— File Photo by Online

ISLAMABAD: A National Accountability Bureau team which had gone to Abu Dhabi to get custody of Tauqeer Sadiq, former chief of the Oil and Gas Regulatory Authority, returned home empty-handed after the United Arab Emirates government refused to hand over the man accused of being involved in a Rs82 billion scam.

“We have been asked to go for extradition process despite the fact that Pakistan and Abu Dhabi have no such treaty,” a senior NAB official told Dawn on Wednesday.

The official said that National Accountability Bureau investigators had returned and only an official of the Federal Investigation Agency, who deals with Interpol, stayed back in Abu Dhabi to pursue the case.

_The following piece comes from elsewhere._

When ScAl2Ga2N5 [I-4m2] (+1% biaxial strain in the (001) plane) is calculated with HSE06+BSE, the electron–hole binding energy of the lowest direct excitonic state is 0.296 eV and the 589 nm refractive index with excitonic contributions included is 2.347.
We ran HSE06+BSE on delafossite YCuO2 [R-3m] (+3% biaxial strain in the (0001) plane) and found that its electron–hole binding energy of the lowest direct excitonic state is 0.930 eV, its energy of the lowest optically active exciton is 3.365 eV and its 589 nm refractive index with excitonic contributions included is 2.355.
When C6H11NO2 [P-1] (+1.5% uniaxial strain along [010]) is calculated with HSE06+BSE (remark: doubtful: a label or description may not fit the structure that was computed), the electron–hole binding energy of the lowest direct excitonic state is 3.242 eV.
We ran HSE06+BSE on CdB2O4 [I4/m] and found that its electron–hole binding energy of the lowest direct excitonic state is 0.737 eV and its 589 nm refractive index with excitonic contributions included is 1.846.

Tauqeer Sadiq was arrested by Abu Dhabi police on Jan 28 on Interpol’s intervention.

On Nov 25 last year, the Supreme Court had declared the appointment of Tauqir Sadiq as Ogra chairman illegal and ordered NAB to investigate cases of corruption against him and submit its findings within 45 days.

When contacted, NAB spokesman Zafar Iqbal claimed that the UAE government had not refused to hand over Sadiq but asked for completion of legal formalities.

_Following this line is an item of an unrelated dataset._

Simulation summary

| Crystal | Symmetry | Theory | Result |
|---|---|---|---|
| PdPtGaAl | P21 | DFT-r2SCAN | theoretical band gap Eg 0.0 eV |
| LiInO2 | C2/m | DFT-r2SCAN | rigidity modulus 65 GPa; modulus of elasticity 165 GPa |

“The NAB team was in the UAE not to take custody of the accused but to complete legal formalities required to issue arrest warrants by UAE courts and the same was done amicably,” he said.

When it was pointed out that there was no extradition treaty between Pakistan and the UAE, he said that the National Accountability Bureau was trying to get the fugitive deported from the UAE. This, he added, could be done through Interpol “as was done in the BoP case where Shaikh Afzal and his son were deported from Malaysia although we did not have any extradition treaty with that country”.

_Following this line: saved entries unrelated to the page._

VPtAl (F-43m) by PET-MAD-S 1.6 (machine-learned potential) -> volume per atom 16.9 Å³/atom
trigonal Cd3Hg3S4Se2 (P3m1) by DFT-LDA -> volume per atom 25.5 Å³/atom
tetragonal Cu2NiZn3 (P4/mmm) by optB88-vdW -> volume per atom 12.7 Å³/atom
monoclinic Ag2Au3Cu (C2/m) by DFT (r2SCAN) -> volume per atom 16.5 Å³/atom
triclinic ordered Ta0.5Nb3.5Al0.5Ga0.5Ge (P1) by PET-MAD-S 1.6 (machine-learned potential) -> volume per atom 17.0 Å³/atom
rhombohedral GaTeY2 (R-3m) by optB88-vdW -> volume per atom 27.6 Å³/atom
TiAl3-type InPd3 (I4/mmm) by optB88-vdW -> volume per atom 16.4 Å³/atom
monoclinic HgK2S3SeSi (Cm) by r2SCAN+D3(BJ)-ATM -> volume per atom 26.1 Å³/atom
chalcopyrite CdGeP2 (I-42d), -0.5% axial strain in the [001] direction by DFT (PBEsol) -> volume per atom 22.1 Å³/atom [measured: unstrained CdGeP2 (I-42d): volume = 22.15 Å³/atom (diffraction)]
rhombohedral CNH6F (R3m), under biaxial strain of +0.5% in the (0001) plane by DFT-LDA -> volume per atom 7.6 Å³/atom
epsilon-NTa (P-62m), under biaxial strain of -0.8% in the (0001) plane by HISS+SOC -> volume per atom 11.0 Å³/atom [measured: unstrained NTa (P-62m): volume = 11.34 Å³/atom (diffraction)]
rhombohedral ordered PbSe0.8Te0.2 (R3m) by hybrid DFT (HSE06) -> volume per atom 34.1 Å³/atom
monoclinic ordered In0.75Al0.25Sb0.625As0.375 (Cm) by PET-OMat-S (machine-learned potential) -> volume per atom 32.1 Å³/atom
trigonal AsB4N2P (P3m1), pressure: 6 GPa by DFT (PBEsol) -> volume per atom 8.9 Å³/atom
Ag2PbSnCl6 (R3) by hybrid DFT (HSE06) -> volume per atom 29.2 Å³/atom
tetragonal AlCa4Zn (P4/mmm) by DFT (r2SCAN) -> volume per atom 30.8 Å³/atom
cubic F6In2MnZn (Fm-3m), under biaxial strain of -1% in the (110) plane by DFT (PBEsol) -> volume per atom 14.3 Å³/atom
monoclinic Ba3MoO6 (C2/m), under biaxial strain of +2% in the (010) plane by r2SCAN+D3(BJ) -> volume per atom 17.0 Å³/atom
trigonal C5GeSi5Sn (P3m1), under biaxial strain of +1.6% in the (0001) plane by GFN1-xTB (tight binding) -> volume per atom 13.4 Å³/atom
hexagonal Al3IrTa2 (P63/mmc) by SevenNet-l3i5 (machine-learned potential) -> volume per atom 15.6 Å³/atom
tetragonal AgTi4 (I4/mmm) by r2SCAN+SOC -> volume per atom 17.2 Å³/atom
Sn3SiO8 (Immm) by DFT (PBEsol) -> volume per atom 11.1 Å³/atom
monoclinic AgBaBr2I (C2/m) by r2SCAN+D4 -> volume per atom 36.2 Å³/atom
tetragonal CdTe (P42/mnm) by hybrid DFT (HSE06) -> volume per atom 37.2 Å³/atom [measured: CdTe (F-43m): volume = 34.01 Å³/atom (diffraction)]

Being one of the stakeholders, he said, the Federal Investigation Agency (FIA) was looking after matters relating to Interpol and was pleading for his extradition.

The spokesman said that NAB was of the opinion that deportation would be a suitable option because the accused had lost his legal right to stay in the UAE and his passport had been cancelled.

He added that NAB was in the process of providing required documents to law-enforcement agencies in the UAE as well as to Interpol.

The Supreme Court, which is trying the Ogra case, has asked the authorities concerned to explain how Tauqeer Sadiq managed to go abroad when his name had been placed on the Exit Control List and in the presence of close-circuit cameras at airports.